Anderson, 54, first met Johansson roughly 20 years ago, just before her star-making turn in Sofia Coppola’s 2003 drama “Lost in Translation.” She was the first person he thought to cast in “Asteroid City,” and he wrote the character of Midge by drawing from Golden Age Hollywood icons Marilyn Monroe, Kim Stanley and Joanne Woodward.

“I met Scarlett when she was a teenager, and now, an entire adulthood has happened,” Anderson says. “Suddenly, there she is in this window playing the scene. I remember watching and being like, ‘She reminds me of Gena Rowlands. I feel like I’m seeing a (John) Cassavetes movie in this window.’ ”

The star-studded ensemble is rounded out by Tilda Swinton, Edward Norton, Jeffrey Wright and Adrien Brody, all of whom have appeared in multiple Anderson films. But it’s the first time the idiosyncratic filmmaker has worked with Tom Hanks, who’s the movie’s quiet center as Augie’s brusque yet benevolent father-in-law.

“If I had worked with Tom Hanks in 1998, I would have been working with ‘Tom Hanks, Big Movie Star,’ “ Anderson says. “But now he’s crossed a threshold into some sort of iconic status. So it was really quite amazing to have him appear in character on set. There was a little bit of a Mount Rushmore feeling about him – he’s just this face (we all know). He seemed like someone walking out of a Norman Rockwell painting onto our set.”

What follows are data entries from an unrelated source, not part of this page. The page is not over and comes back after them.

cobalt monogermanide (R-3m)
functional: DFT-PBEsol
bulk modulus: 174 GPa

Y6GaSb2 (P-62m)
functional: PET-OMat-S (machine-learned potential)
bulk modulus: 59 GPa

Y4PdZn2Al (R-3m)
functional: DFT-PBEsol
bulk modulus: 74 GPa

Y5Ag (P4/mmm)
functional: DFT-PBEsol
bulk modulus: 47 GPa

Cd3SnTe4 (Pm-3m)
functional: DFT-r2SCAN
bulk modulus: 52 GPa

CaAs2 (Pnma)
functional: PET-OMAD-S (machine-learned potential)
bulk modulus: 51 GPa

ordered Hf0.2Zr0.4Ti0.4N (I4mm)
functional: SevenNet-l3i5 (machine-learned potential)
bulk modulus: 255 GPa

NaLiMnI3Br (P1)
functional: DFT-PBEsol
bulk modulus: 6 GPa

K2LiRhH6 (Fm-3m)
functional: PET-OMAD-S (machine-learned potential)
bulk modulus: 27 GPa

AuTe2Br (P1)
functional: r2SCAN+D3(BJ)
bulk modulus: 36 GPa

Cr2MnZnF8 (C2/m)
functional: MACE-MPA-0 (machine-learned potential)
remark: not the ground state
bulk modulus: 83 GPa

Ca2PoTe (P4/mmm)
functional: GAM
bulk modulus: 30 GPa

Nb4Si4Bi3Sb (I4mm)
functional: PET-OMat-S (machine-learned potential)
bulk modulus: 113 GPa

Co2Hf3Ge4 (C2/m)
functional: DFT-r2SCAN
bulk modulus: 156 GPa

TaRhCu4 (F-43m)
functional: DFT-HSE06
bulk modulus: 201 GPa

La2PtSi (P2_1/m)
functional: DFT-r2SCAN
bulk modulus: 69 GPa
Computed values

monoclinic C$_2$N$_8$Sc$_5$Th$_2$Zr$_3$ [#8]
functional: DFT (r2SCAN)
energy of formation: -1.7 eV/atom

cubic CRe$_2$Ta$_3$ [#213]
functional: DFT (r2SCAN)
volume: 15 Å³/atom

orthorhombic Cu$_2$Nb$_2$SSe$_3$ [#19], elements: metals
functional: r2SCAN+rVV10
energy of the cheapest swap of two unlike atoms: 4.56 eV

tetragonal CsGe$_3$Ir$_3$Th [#129]
functional: r2SCAN+rVV10
density: 9.90 g/cm³
energy above competing phases: 63 meV/atom
cohesive energy: 5.87 eV/atom
states at Fermi level: 0.39 per eV per atom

When a Zn atom (bonded to 5 O; 3.84 Å from the defect) at an O vacancy (charge +2; the missing O was bonded to 1 Ga and 3 Zn; nearest metals Zn at 1.8 Å, Zn at 2.3 Å, Zn at 2.3 Å, Ga at 2.3 Å and Ga at 3.2 Å) in amorphous In-Ga-Zn-O (In:Ga:Zn = 1:1:4) is calculated with DFT (r2SCAN) (remark: such values missed their lab check; a learned potential made the glass; includes a lasting rearrangement of the glass), the nuclear quadrupole coupling constant C_Q of ⁶⁷Zn is 23.8 MHz and the EFG tensor asymmetry is 0.84.
When e + WO<sub>2</sub>S → S + WO<sub>2</sub>+ + 2e (dissociative ionization, gas phase) is calculated with CCSD(T)//ωB97X-D3(BJ) (remark: not checked against measurements), the E<sub>th</sub> (thermochemical, 0 K) is 13.08 eV.
We ran ωB97M-V//r²SCAN+rVV10 on the reaction Ge-H* + HfCl4 → Ge-Cl* + HfHCl3 (ligand's swap with surface hydrogen) on Ge(100)-(2×1)-H with singly H-terminated dimer atoms (lateral cell area of 1.28 nm²) (remark: not checked against measurements) and found that its adsorption energy before reaction (negative if bound) is -0.67 eV, its net reaction energy including product desorption, from separated reactants to separated products is 1.25 eV, its reaction energy excluding product desorption (separated reactants to adsorbed products) is 0.42 eV and its E<sub>des</sub> of the gaseous product is 0.84 eV.
We ran LAK on r²SCAN geometries on an O atom (bonded to 2 In, 1 Ga and 1 Zn; 3.41 Å from the defect) at an O vacancy (charge 0; the missing O was bonded to 2 In and 2 Zn; nearest metals Zn at 1.6 Å, In at 1.7 Å, In at 2.4 Å, Zn at 2.4 Å and Zn at 3.7 Å) in amorphous In-Ga-Zn oxide (In:Ga:Zn = 2:1:3) (remark: such values missed their lab check; a learned potential made the glass) and found that its ¹⁷O quadrupolar coupling constant C_Q is -2.28 MHz.
When the complexation equilibrium VO<sub>2</sub>(H<sub>2</sub>O)<sub>4</sub>⁺ + C<sub>2</sub>H<sub>4</sub>O<sub>2</sub> = VO<sub>2</sub>(C<sub>2</sub>H<sub>4</sub>O<sub>2</sub>)(H<sub>2</sub>O)<sub>3</sub>⁺ + H<sub>2</sub>O in aqueous medium (ligand, in any protonation state: acetate) is calculated with r²SCAN-D4/SMD//B3LYP-D4 with 12 explicit outer waters (remark: not checked against measurements, and ωB97M-V/SMD's mean absolute error on binding constants is 1.8 log units), the log K at 25 °C is -0.9.
We ran scalar-relativistic ωB97M-V on an isolated neutral P–Ga atom pair (lowest state found, impact parameter b = 0, vs. E<sub>cm</sub>) (remark: not checked against measurements) and found that its minimum interatomic separation R<sub>min</sub> in a collision at 1000 eV is 0.4843 angstrom and its minimum interatomic separation R<sub>min</sub> in a collision at 3000 eV is 0.3221 angstrom.
When the gas-phase reaction Sc(OAc)3 → Sc(OAc)2 + OAc is calculated with ωB97M(2)//PBE0-D3(BJ) (remark: not checked against measurements), the BDE_298 is 568.1 kJ mol⁻¹.
We ran r²SCAN+rVV10//rev-vdW-DF2 on the dissociation of adsorbed Cp into adsorbed cyclo[CCHCHCHCH] and an adsorbed H atom on Rh(111) (remark: not checked against measurements; the slab's lower magnetic state isn't used) and found that its surface reaction energy ΔE, each adsorbate in its own cell is 0.66 eV.
We ran r²SCAN+rVV10 on La-doped wurtzite Al<sub>0.83</sub>Sc<sub>0.17</sub>N with La on 2.08% of cation sites (0 GPa, one Al<sub>39</sub>Sc<sub>8</sub>LaN<sub>48</sub> quasirandom supercell, spatially uniform +P to −P switching through P6_3/mmc) (remark: not checked against measurements) and found that its ΔE<sub>sw</sub> (switching barrier) is 172.3 meV per formula unit, its E<sub>reversed</sub> − E<sub>initial</sub> (dopants fixed in place) is 2.6 meV per formula unit and its ferroelectric polarization P<sub>s</sub> along c, half of the total reversal 2P_s is 123.0 μC cm⁻².
When a C atom (in C4H10Ga; bonded to 2 H, C and Ga; C-C 1.53 Å, C-Ga 1.99 Å) of reacted GaEt3 (split into C4H10Ga (on O) and C2H5 (on Ga)) on pristine surface of amorphous InGaZnO<sub>4</sub> (adsorbed at an areal density of 0.86/nm²) is calculated with PBEsol ΔSCF on r²SCAN+rVV10 geometries (remark: its lab check passed, but had no case like this; one small patch, and a learned potential made the glass; other products may be lower), the C 1s core-electron binding energy (CEBE) from the adsorbate-free substrate's vacuum level on a scale anchored to one measured line is 289.36 eV.
We ran r²SCAN+rVV10 on pseudomorphic Pt on Ir(111) and found that its film strain from lattice mismatch, own FCC (111) reference (+ = tensile, − = compressive) is -2.3 %.
When a Zn atom (bonded to 4 O; 3.63 Å from the defect) at interstitial H (charge -1; as H on metal; nearest metals In at 1.8 Å, In at 1.9 Å, Zn at 2.9 Å, In at 3.0 Å and Zn at 3.4 Å) in amorphous In-Zn mixed oxide with a molar In-to-Zn ratio of 2:1 is calculated with HSE06 on r²SCAN geometries (remark: such values missed their lab check; a learned potential made the glass; usually not the lowest form at this charge; the sign means little, as η is near 1), the nuclear quadrupole coupling constant C_Q of ⁶⁷Zn is 24.3 MHz.
We ran r²SCAN+rVV10 on HfO<sub>2</sub> in the tetragonal P42/nmc phase with 3.12% aluminum and 3.12% vanadium substitution on the cation sublattice (zero external stress, random alloy modelled by one Hf<sub>30</sub>AlVO<sub>64</sub> SQS) (remark: not checked against measurements; the tetragonal cell is distorted, and is tetragonal only on average) and found that its Hill bulk modulus, B<sub>H</sub> is 210 GPa and its shear modulus (Voigt–Reuss–Hill average) is 37 GPa.
When a 2-atom Ir cluster on α-cristobalite SiO2(101) with 4.9 Si-CH3 per nm² (unreacted with the surface) is calculated with HSE06+D3(BJ)//r²SCAN+rVV10 (remark: the same calculation in r2SCAN+rVV10 missed its lab check; rests on an intact structure that is metastable against reacting with the surface; the flat form isn't level), the energy of the heaped or upright form less the flat-lying form is -0.31 eV.
When the reaction H2* + Br* → HBr* + H* on Si-terminated C49-TiSi2(021) (axes a < c < b) is calculated with optB88-vdW//rev-vdW-DF2 (remark: the same calculation in rev-vdW-DF2 missed its lab check), the activation energy relative to the separately adsorbed reactants is 1.44 eV.
We ran HISS on a regular Si-N bond near the interface of nitrided SiO2 on Si(001) (1.5 Å into the amorphous SiO2 from interface 1, total charge 0, reaction: Si-N + H2O → Si-OH + H-N) (remark: one path at one site in one model; not checked against measurements) and found that its forward activation energy is 1.35 eV, its back-reaction barrier, E<sub>b</sub>,rev is 1.16 eV and its reaction energy, ΔE is 0.19 eV.
When an O atom (bonded to 1 In, 1 Ga and 2 Zn; to 1 In, 1 Ga and 1 Zn without the defect; 2.48 Å from the defect) at interstitial H (charge -1; as H on metal; nearest metals Zn at 1.7 Å, Ga at 1.7 Å, Zn at 2.8 Å, Zn at 2.9 Å and Ga at 3.1 Å) in amorphous In-Ga-Zn-O (In:Ga:Zn = 5:1:3) is calculated with LAK on r²SCAN geometries (remark: such values missed their lab check; a learned potential made the glass; usually not the lowest form at this charge; includes a lasting rearrangement of the glass), the ¹⁷O quadrupolar coupling constant C_Q is -3.88 MHz.
We ran r²SCAN on HSE06 geometries on N-site As (As<sub>N</sub>) in GaN (gallium nitride) (charge state +1, total spin 1/2, approximate point group C1) and found that its total net spin on arsenic atoms is 0.32 electrons, its total net spin on gallium atoms is 0.08 electrons and its total net spin on nitrogen atoms is 0.59 electrons.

Like all of Anderson’s productions, the “Asteroid City” cast felt like a close-knit theater company: enjoying group dinners nightly while shooting in Spain, and carpooling to the movie’s Cannes Film Festival red carpet in France last month. (The comedy also includes a somewhat meta storyline about an acting troupe staging an “Asteroid City” teleplay.)

Since making this project, Johansson has been itching to return to the stage. She last appeared on Broadway in “Cat on a Hot Tin Roof” in 2013, and won a best featured actress Tony Award for Arthur Miller’s “A View from the Bridge” in 2010.

“I would love to do another show,” Johansson says. The “Asteroid City” cast is filled with “theater actors that I love, and I would love to find some play to do with Jeffrey Wright. That immersive experience is so rewarding. It’s great.”